Gilbert’s recorded 11 more albums since, all on his own label, Disismye, except for 2003’s Side of the Road, a joint effort with Ellis Paul issued by Rounder/Philo. The first was 2000’s Somerville Live, recorded at Somerville Theatre, followed by One Thru Fourteen (2002); Unfamiliar Moon (2005); Angels, Castles, Covers (2006); Up on Rockfield (2008); Old White Men (2011); Bad Dog Buffet (2014); Nearness of You (2015); Good Good Man (2020); and Mother of Trouble (2023). He’s taken the stage at many outdoor events in his regional backyard including the Newport Folk Festival and the New Bedford Folk Festival, and others as far afield as the CityFolk Festival in Ottawa, Ontario and the Woodford Folk Festival in Woodford, Australia. In addition to headlining, he’s opened for a bevy of celebrated singers, singer-songwriters and comedians, among them Aretha Franklin, Mary Chapin Carpenter, Warren Zevon, Anita Baker, Arlo Guthrie, Bill Cosby, Jay Leno, Paul Reiser and George Carlin.
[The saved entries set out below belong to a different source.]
Relaxed structures from a DFT study of interstitial H near the interface of amorphous HfO2 on monolayer WSe2

They can include metastable forms and reference structures, such as a clean host or a free molecule. Learned potentials proposed many of the starting structures, and made any amorphous part.

A periodic cell (H9Hf50O104Se32W16, charge -1), relaxed in HSE06+D3(BJ):
211
Lattice="13.1978 0 0 0 11.4296 0 0 0 20.1295" pbc="T T T"
Se 6.995 3.506 1.549
Se 2.038 0.643 1.626
Se 5.337 0.676 1.616
Se 8.679 0.653 1.556
Se 11.974 0.655 1.593
Se 0.409 3.505 1.586
Se 3.675 3.483 1.613
Se 10.342 3.504 1.556
Se 2.042 6.379 1.605
Se 5.311 6.371 1.573
Se 8.667 6.396 1.55
Se 11.976 6.368 1.577
Se 0.409 9.23 1.601
Se 10.33 9.24 1.578
Se 3.668 9.269 1.619
Se 7.026 9.253 1.578
W 5.357 2.586 3.245
W 8.673 2.566 3.193
W 11.956 2.56 3.242
W 0.394 5.412 3.242
W 3.679 5.404 3.236
W 7.01 5.424 3.182
W 10.315 5.416 3.201
W 5.348 8.302 3.205
W 8.67 8.291 3.216
W 11.958 8.267 3.239
W 10.315 11.141 3.235
W 7.028 11.154 3.225
W 2.036 2.548 3.268
W 2.052 8.282 3.263
W 0.399 11.125 3.275
W 3.697 11.143 3.282
Se 7.048 3.538 4.84
Se 5.357 6.379 4.816
Se 8.655 6.367 4.838
Se 2.043 0.65 4.936
Se 5.391 0.687 4.905
Se 8.669 0.681 4.875
Se 11.943 0.663 4.909
Se 0.385 3.521 4.907
Se 3.686 3.512 4.898
Se 10.293 3.526 4.867
Se 2.033 6.362 4.888
Se 11.937 6.361 4.891
Se 0.394 9.212 4.917
Se 3.72 9.221 4.91
Se 7.01 9.237 4.863
Se 10.307 9.231 4.889
H 5.781 6.716 7.054
H 2.804 5.718 7.202
O 5.458 3.453 7.254
H 8.478 7.061 7.321
H 0.375 0.358 7.53
O 3.528 6.115 7.694
O 0.143 10.855 7.658
O 0.937 2.093 7.763
O 10.952 2.539 7.808
O 6.115 6.354 7.882
O 8.391 7.751 7.987
Hf 5.944 1.749 8.101
O 2.823 9.388 8.188
O 4.015 0.979 8.261
O 7.946 1.36 8.437
O 13.072 5.042 8.495
O 1.036 7.681 8.539
Hf 12.677 3.158 8.615
Hf 4.996 4.735 8.716
O 11.931 8.645 8.904
O 10.667 6.403 9.014
O 6.006 11.165 8.956
Hf 2.395 1.916 9.081
O 3.176 3.815 9.118
Hf 2.982 7.531 9.137
Hf 0.653 9.663 9.082
Hf 9.915 2.044 9.342
Hf 10.002 8.262 9.313
O 4.99 8.541 9.349
Hf 4.054 10.496 9.292
Hf 6.822 7.504 9.487
O 8.753 3.756 9.598
Hf 12.726 6.702 9.556
O 5.805 2.935 9.694
O 9.857 11.266 9.709
O 8.11 9.221 9.847
O 2.093 11.409 9.762
Hf 7.79 11.246 9.877
O 11.796 1.363 10.182
O 0.852 2.964 10.213
O 6.482 5.512 10.162
O 4.073 6.033 10.214
O 11.272 3.648 10.328
Hf 9.9 5.2 10.589
O 1.656 6.276 10.588
O 2.236 9.046 10.609
O 8.786 7.052 10.708
O 13.061 10.576 10.881
Hf 7.286 3.332 11.025
Hf 2.371 4.389 10.991
O 8.329 1.462 11.073
O 3.181 2.112 11.1
O 13.112 8.006 11.204
O 10.48 9.01 11.206
Hf 11.184 11.146 11.291
O 11.542 6.09 11.374
O 4.204 10.763 11.373
O 6.379 7.857 11.573
O 7.036 10.515 11.683
Hf 12.641 2.688 11.78
Hf 1.715 11.005 11.803
Hf 5.225 6.07 11.908
O 8.852 4.343 12.105
Hf 1.706 7.76 12.14
Hf 8.442 8.783 12.07
O 6.251 1.93 12.321
O 0.862 4.305 12.34
O 3.766 4.68 12.385
O 3.813 7.813 12.44
Hf 4.322 1.33 12.497
O 6.358 4.47 12.498
O 0.725 1.258 12.558
O 11.19 1.297 12.617
Hf 5.255 9.379 12.601
Hf 11.678 7.665 12.663
O 9.339 10.662 12.878
Hf 7.618 0.543 13.121
O 1.364 9.515 13.146
O 2.854 0.214 13.373
O 11.878 3.679 13.403
O 9.717 8.055 13.499
O 0.429 7.156 13.639
O 5.555 11.301 13.617
O 7.129 8.936 13.693
O 11.907 9.511 13.675
O 8.599 2.242 13.772
Hf 7.854 4.19 13.931
O 3.609 2.491 13.998
O 7.982 6.194 14.11
O 11.434 6.194 14.122
O 5.223 6.301 14.062
Hf 0.087 5.082 14.156
Hf 10.602 2.373 14.258
Hf 4.214 4.326 14.444
Hf 1.619 1.451 14.498
O 2.662 5.639 14.573
O 4.79 8.997 14.622
Hf 10.23 10.001 14.781
H 12.868 1.224 14.926
O 0.915 3.347 14.893
O 6.212 3.837 15.043
O 9.604 4.242 15.132
Hf 6.641 7.524 15.066
Hf 0.348 9.337 15.064
O 7.669 11.376 15.093
O 10.245 0.632 15.247
Hf 9.755 6.451 15.158
Hf 3.521 7.283 15.278
O 1.345 11.069 15.538
Hf 5.623 10.74 15.561
O 2.055 8.521 15.798
O 10.225 8.293 15.921
O 11.943 10.243 16.037
O 11.474 2.671 16.151
O 13.065 5.209 16.184
O 7.964 6.891 16.423
O 5.221 7.099 16.416
O 2.235 2.015 16.502
O 4.212 3.949 16.528
O 6.667 9.354 16.582
O 6.083 1.126 16.654
Hf 8.34 0.748 16.926
O 8.135 2.843 16.893
Hf 0.249 3.213 16.873
O 12.918 8.007 16.872
O 4.054 11.049 16.859
Hf 11.481 0.581 17.02
Hf 6.197 3.364 17.045
O 9.621 10.55 17.038
O 10.141 5.806 17.121
O 2.992 6.57 17.106
Hf 10.088 3.7 17.307
Hf 1.951 0.114 17.454
O 0.102 1.181 17.66
Hf 10.841 8.906 17.76
O 9.998 1.615 17.936
Hf 1.698 7.984 17.857
O 6.477 5.122 17.998
Hf 12.381 6.099 17.953
Hf 3.204 3.083 18.07
O 11.884 4.103 18.227
Hf 4.77 6.449 18.231
O 1.427 3.79 18.33
Hf 8.206 6.425 18.289
Hf 5.111 0.487 18.433
O 1.438 9.91 18.385
O 7.357 0.019 18.525
Hf 7.093 9.402 18.527
O 5.239 2.57 18.645
O 8.884 8.371 18.592
O 11.705 10.576 18.671
O 3.151 1.118 18.813
O 0.814 6.603 18.915
O 11.268 7.41 18.929
O 6.489 7.468 18.913
H 12.63 10.472 18.939
O 8.982 4.564 18.981
O 3.644 8.049 18.962
O 3.651 4.934 19.145
H 2.735 5.258 19.216
H 4.137 8.877 19.179
O 5.307 10.086 19.204
H 8.399 4.005 19.503

A periodic cell (H9Hf50O104Se32W16, charge -1), relaxed in HSE06+D3(BJ):
211
Lattice="13.1978 0 0 0 11.4296 0 0 0 20.1295" pbc="T T T"
Se 2.059 0.67 1.64
Se 5.354 0.706 1.63
Se 8.697 0.682 1.567
Se 11.995 0.682 1.605
Se 0.429 3.536 1.607
Se 3.694 3.516 1.629
Se 7.013 3.533 1.564
Se 10.361 3.531 1.571
Se 2.061 6.406 1.627
Se 5.325 6.397 1.591
Se 8.685 6.415 1.558
Se 12.005 6.389 1.605
Se 0.431 9.255 1.618
Se 3.685 9.292 1.635
Se 7.04 9.28 1.587
Se 10.352 9.266 1.59
W 8.691 2.594 3.208
W 7.029 5.45 3.195
W 10.333 5.442 3.216
W 5.367 8.33 3.218
W 8.687 8.316 3.221
W 7.048 11.181 3.235
W 10.334 11.168 3.246
W 2.056 2.574 3.283
W 5.376 2.615 3.261
W 11.975 2.585 3.258
W 0.418 5.439 3.269
W 3.695 5.433 3.257
W 2.071 8.308 3.284
W 11.978 8.294 3.255
W 0.419 11.152 3.288
W 3.716 11.169 3.296
Se 5.378 6.41 4.829
Se 8.674 6.395 4.847
Se 5.412 0.712 4.917
Se 8.689 0.707 4.887
Se 11.961 0.687 4.922
Se 0.405 3.543 4.925
Se 3.705 3.538 4.914
Se 7.066 3.567 4.857
Se 10.311 3.553 4.883
Se 2.054 6.394 4.914
Se 11.953 6.389 4.911
Se 0.412 9.242 4.936
Se 3.743 9.249 4.926
Se 7.032 9.264 4.873
Se 10.321 9.257 4.898
Se 2.062 0.676 4.95
H 5.909 6.512 6.998
O 5.447 3.412 7.259
H 2.811 5.537 7.254
H 8.401 7.016 7.345
H 0.342 0.32 7.582
O 3.551 6.008 7.646
O 0.94 2.09 7.752
O 10.973 2.434 7.801
O 0.086 10.834 7.76
O 6.195 6.199 7.865
O 8.303 7.728 7.985
Hf 5.946 1.692 8.081
O 2.752 9.437 8.123
O 3.969 0.959 8.248
O 13.02 5.053 8.348
O 7.953 1.298 8.413
O 1.018 7.639 8.494
Hf 12.659 3.183 8.564
Hf 5.008 4.668 8.741
O 10.577 6.379 8.929
O 11.873 8.592 8.862
Hf 3.024 7.547 8.983
O 5.975 11.187 8.984
Hf 2.376 1.9 9.079
O 5.025 8.647 9.111
Hf 0.642 9.593 9.127
O 3.167 3.836 9.172
Hf 9.89 1.975 9.327
Hf 9.92 8.246 9.297
Hf 4.01 10.495 9.279
Hf 12.637 6.692 9.43
Hf 6.684 7.476 9.45
O 8.745 3.687 9.579
O 5.794 2.837 9.691
O 9.83 11.16 9.712
O 8.037 9.171 9.835
O 2.06 0.005 9.882
Hf 7.772 11.201 9.881
O 4.442 6.385 10.034
O 0.778 2.939 10.184
O 11.281 3.66 10.243
O 6.543 5.324 10.224
O 11.646 1.326 10.338
Hf 9.86 5.175 10.514
O 1.907 6.162 10.487
O 2.333 8.957 10.496
O 8.788 7.024 10.719
O 12.976 10.531 10.931
Hf 7.26 3.327 11.02
O 8.367 1.422 11.066
O 3.208 2.184 11.095
Hf 2.283 4.238 11.064
O 13.184 7.94 11.064
O 10.458 8.958 11.199
O 11.519 6.083 11.271
O 4.352 10.755 11.332
Hf 11.092 11.079 11.378
O 6.388 7.856 11.538
O 7.095 10.476 11.718
Hf 12.562 2.672 11.791
Hf 5.261 6.075 11.881
Hf 1.509 11.059 11.924
Hf 1.804 7.616 11.987
O 8.809 4.359 12.074
Hf 8.439 8.716 12.076
O 6.277 1.877 12.281
O 3.745 4.78 12.312
Hf 4.375 1.25 12.371
O 0.776 4.303 12.366
O 3.871 7.775 12.426
O 0.881 1.548 12.533
O 6.281 4.4 12.585
Hf 11.73 7.602 12.595
Hf 5.26 9.359 12.61
O 11.308 1.207 12.801
O 9.387 10.653 12.908
O 1.591 9.351 13.041
Hf 7.627 0.51 13.128
O 2.9 0.218 13.309
O 11.732 3.701 13.352
O 0.458 6.944 13.399
O 9.74 8.047 13.522
H 0.291 11.165 13.492
O 11.925 9.421 13.591
O 5.57 11.293 13.621
O 7.103 8.893 13.697
O 8.566 2.244 13.758
O 3.71 2.521 13.937
Hf 7.876 4.225 13.918
O 5.262 6.328 14.043
O 7.992 6.217 14.13
O 11.425 6.199 14.119
Hf 13.167 5.046 14.161
Hf 10.526 2.363 14.278
Hf 1.904 1.63 14.449
Hf 4.362 4.392 14.398
O 2.751 5.591 14.612
O 4.734 9.024 14.637
Hf 0.478 9.747 14.734
Hf 10.319 9.987 14.791
O 0.664 3.163 14.871
O 6.293 3.885 15.1
O 9.61 4.234 15.14
Hf 6.613 7.533 15.105
O 7.643 11.345 15.109
Hf 9.757 6.492 15.18
O 10.138 0.634 15.335
Hf 3.411 7.333 15.262
O 1.465 11.347 15.515
Hf 5.603 10.752 15.57
O 1.83 8.54 15.736
O 12.062 10.453 15.829
O 10.255 8.322 15.972
O 11.499 2.557 16.116
O 13.063 5.2 16.223
O 5.129 7.098 16.388
O 2.296 2.151 16.499
O 4.269 4.003 16.519
O 7.958 6.908 16.453
O 6.618 9.344 16.6
O 6.081 1.142 16.663
Hf 8.346 0.727 16.913
O 8.149 2.806 16.884
Hf 0.225 3.231 16.932
O 4.037 11.095 16.87
Hf 11.417 0.518 17.138
Hf 6.225 3.399 17.08
O 10.135 5.782 17.113
O 2.881 6.665 17.088
O 9.709 10.53 17.135
O 12.672 7.952 17.216
Hf 10.079 3.674 17.285
Hf 1.964 0.2 17.472
O 0.093 1.186 17.617
Hf 1.536 8.02 17.833
Hf 10.793 8.778 17.899
O 9.979 1.623 17.998
O 6.464 5.158 18.024
Hf 3.225 3.16 18.075
Hf 12.326 6.067 18.101
O 11.863 4.019 18.227
Hf 4.698 6.515 18.219
Hf 8.178 6.417 18.324
O 1.383 9.972 18.33
Hf 5.114 0.531 18.439
O 1.418 3.778 18.393
O 7.351 0.005 18.517
O 8.806 8.376 18.645
Hf 7.023 9.404 18.558
O 11.819 10.44 18.643
O 5.246 2.608 18.668
O 3.152 1.188 18.817
H 12.78 10.31 18.773
O 8.971 4.532 18.95
O 6.42 7.475 18.922
O 3.556 8.096 18.94
O 0.805 6.585 18.982
O 3.603 5.013 19.141
O 11.037 7.207 19.09
H 2.682 5.323 19.228
H 4.032 8.92 19.187
O 5.261 10.134 19.225
H 8.431 3.961 19.503

A periodic cell (H9Hf50O104Se32W16, net moment 1 μB), relaxed in HSE06+D3(BJ):
211
Lattice="13.1978 0 0 0 11.4296 0 0 0 20.1295" pbc="T T T"
Se 2.067 0.674 1.635
Se 5.359 0.705 1.639
Se 8.696 0.684 1.567
Se 11.998 0.677 1.606
Se 0.431 3.538 1.609
Se 3.701 3.515 1.626
Se 7.017 3.533 1.566
Se 10.365 3.535 1.576
Se 2.071 6.411 1.619
Se 5.33 6.397 1.599
Se 8.684 6.418 1.561
Se 12.006 6.386 1.605
Se 0.434 9.258 1.619
Se 3.692 9.289 1.631
Se 7.046 9.278 1.589
Se 10.354 9.267 1.596
W 8.696 2.594 3.212
W 7.035 5.445 3.201
W 10.326 5.452 3.22
W 5.374 8.339 3.221
W 8.692 8.314 3.229
W 7.054 11.176 3.24
W 10.327 11.176 3.249
W 2.057 2.577 3.283
W 5.382 2.624 3.267
W 11.979 2.575 3.26
W 3.693 5.423 3.26
W 0.44 5.452 3.268
W 2.067 8.308 3.285
W 11.983 8.286 3.257
W 0.436 11.158 3.291
W 3.714 11.161 3.296
Se 5.377 6.409 4.827
Se 5.412 0.709 4.914
Se 8.689 0.709 4.896
Se 11.966 0.683 4.928
Se 0.41 3.547 4.923
Se 3.71 3.537 4.924
Se 7.069 3.567 4.869
Se 10.318 3.556 4.885
Se 2.063 6.399 4.923
Se 8.673 6.396 4.858
Se 11.961 6.386 4.913
Se 0.415 9.244 4.939
Se 3.743 9.246 4.931
Se 7.037 9.264 4.884
Se 10.328 9.259 4.9
Se 2.07 0.68 4.957
H 5.86 6.553 7.011
O 5.451 3.411 7.249
H 2.763 5.478 7.364
H 8.413 6.972 7.378
H 0.345 0.315 7.59
O 3.531 5.991 7.63
O 0.937 2.091 7.742
O 0.091 10.822 7.735
O 10.972 2.434 7.791
O 6.174 6.214 7.856
O 8.311 7.711 7.985
Hf 5.94 1.698 8.1
O 2.764 9.433 8.103
O 3.966 0.958 8.241
O 13.023 5.053 8.327
O 7.949 1.301 8.407
O 1.018 7.644 8.48
Hf 12.656 3.184 8.565
Hf 5.005 4.674 8.739
O 10.585 6.377 8.928
O 11.878 8.591 8.857
Hf 3.023 7.548 8.976
O 5.973 11.185 8.981
Hf 2.372 1.897 9.077
O 5.025 8.637 9.109
Hf 0.638 9.592 9.126
O 3.163 3.834 9.163
Hf 9.889 1.977 9.325
Hf 9.927 8.244 9.302
Hf 4.008 10.489 9.275
Hf 12.648 6.687 9.429
Hf 6.693 7.476 9.453
O 8.748 3.692 9.575
O 5.787 2.851 9.694
O 9.831 11.164 9.708
O 8.04 9.17 9.825
Hf 7.773 11.2 9.877
O 2.054 11.427 9.87
O 4.417 6.366 10.037
O 0.778 2.939 10.18
O 11.287 3.667 10.237
O 6.544 5.339 10.209
O 11.642 1.333 10.336
Hf 9.866 5.178 10.517
O 1.878 6.158 10.477
O 2.341 8.948 10.477
O 8.794 7.026 10.722
O 12.976 10.539 10.925
Hf 7.266 3.331 11.018
O 8.367 1.426 11.059
O 3.204 2.177 11.087
Hf 2.281 4.24 11.061
O 13.185 7.952 11.057
O 10.461 8.962 11.199
O 11.527 6.086 11.271
O 4.347 10.756 11.327
Hf 11.092 11.083 11.376
O 6.385 7.857 11.533
O 7.098 10.477 11.712
Hf 12.561 2.677 11.792
Hf 5.256 6.075 11.877
Hf 1.51 11.071 11.92
Hf 1.803 7.619 11.98
O 8.816 4.355 12.073
Hf 8.441 8.719 12.076
O 6.278 1.881 12.277
O 3.742 4.776 12.312
Hf 4.375 1.254 12.37
O 0.777 4.303 12.367
O 3.868 7.775 12.422
O 0.882 1.554 12.531
O 6.289 4.408 12.574
Hf 11.734 7.605 12.593
Hf 5.256 9.361 12.602
O 11.31 1.209 12.802
O 9.387 10.656 12.906
O 1.589 9.358 13.029
Hf 7.628 0.513 13.124
O 2.9 0.221 13.309
O 11.734 3.704 13.357
O 0.46 6.949 13.394
O 9.743 8.054 13.525
H 0.297 11.178 13.496
O 11.927 9.429 13.585
O 5.57 11.295 13.613
O 7.101 8.896 13.691
O 8.569 2.245 13.761
O 3.707 2.523 13.938
Hf 7.876 4.226 13.916
O 5.257 6.326 14.038
O 7.995 6.219 14.124
O 11.429 6.203 14.121
Hf 13.172 5.049 14.163
Hf 10.528 2.363 14.28
Hf 1.901 1.63 14.449
Hf 4.352 4.395 14.399
O 2.743 5.595 14.613
O 4.732 9.026 14.63
Hf 0.48 9.752 14.727
Hf 10.324 9.984 14.785
O 0.666 3.165 14.877
O 6.288 3.885 15.094
O 9.609 4.238 15.148
Hf 6.609 7.531 15.092
O 7.64 11.347 15.107
Hf 9.759 6.495 15.178
O 10.136 0.632 15.341
Hf 3.406 7.338 15.258
O 1.467 11.347 15.519
Hf 5.601 10.754 15.558
O 1.827 8.545 15.738
O 12.063 10.449 15.833
O 10.254 8.325 15.974
O 11.5 2.557 16.122
O 13.061 5.2 16.231
O 7.952 6.912 16.445
O 5.126 7.102 16.381
O 2.295 2.149 16.505
O 4.264 4.008 16.523
O 6.613 9.343 16.59
O 6.077 1.146 16.657
Hf 8.349 0.727 16.908
O 8.149 2.808 16.892
Hf 0.223 3.231 16.936
O 4.039 11.088 16.873
Hf 11.416 0.514 17.141
Hf 6.22 3.389 17.07
O 10.128 5.793 17.126
O 2.878 6.668 17.089
O 12.673 7.949 17.221
O 9.706 10.53 17.152
Hf 10.08 3.675 17.286
Hf 1.96 0.198 17.474
O 0.092 1.183 17.625
Hf 1.533 8.021 17.833
Hf 10.792 8.777 17.9
O 9.981 1.626 18.003
O 6.462 5.152 18.022
Hf 3.224 3.155 18.074
Hf 12.327 6.068 18.106
O 11.86 4.022 18.236
Hf 4.696 6.508 18.207
Hf 8.172 6.408 18.307
O 1.385 9.969 18.345
Hf 5.114 0.525 18.43
O 1.417 3.772 18.405
O 7.347 0.001 18.511
Hf 7.025 9.397 18.537
O 5.245 2.602 18.67
O 8.805 8.366 18.655
O 11.821 10.435 18.652
O 3.152 1.181 18.825
H 12.783 10.303 18.767
O 6.415 7.472 18.923
O 8.967 4.53 18.962
O 0.805 6.588 18.996
O 3.561 8.085 18.957
O 3.6 5.011 19.15
O 11.054 7.218 19.115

SONGWRITING PROCESS, COMMENTS ON RACIAL IDENTITY

As for his songwriting process, Gilbert says he writes the lyrics first, since he sees storytelling as the foundation of what he does. “My reason for that is that I want to make a point of being an African-American songwriter who isn’t just groovy with a great voice,” he told Goldstein. “I want to have a story to tell in the King’s English in such a way that it’s as undeniable a story as might come from Rodgers & Hart, Tom Waits or Joni Mitchell.”

When Goldstein asked how he feels about how often journalists comment on his race, with some referring to him as “a Black James Taylor,” he said he actually views the world in terms of his racial identity. “I see myself as a Black man in this country,” he said. “People with a more conservative point or a middling point might say, ‘Don’t you see yourself as American?’ Well, yeah, but I see myself as a Black man. That’s not first, second or third. It’s just omnipresent because I own a mirror. And it’s a different experience.  Let’s put it this way: It’s one that I can discuss, but I can’t explain.”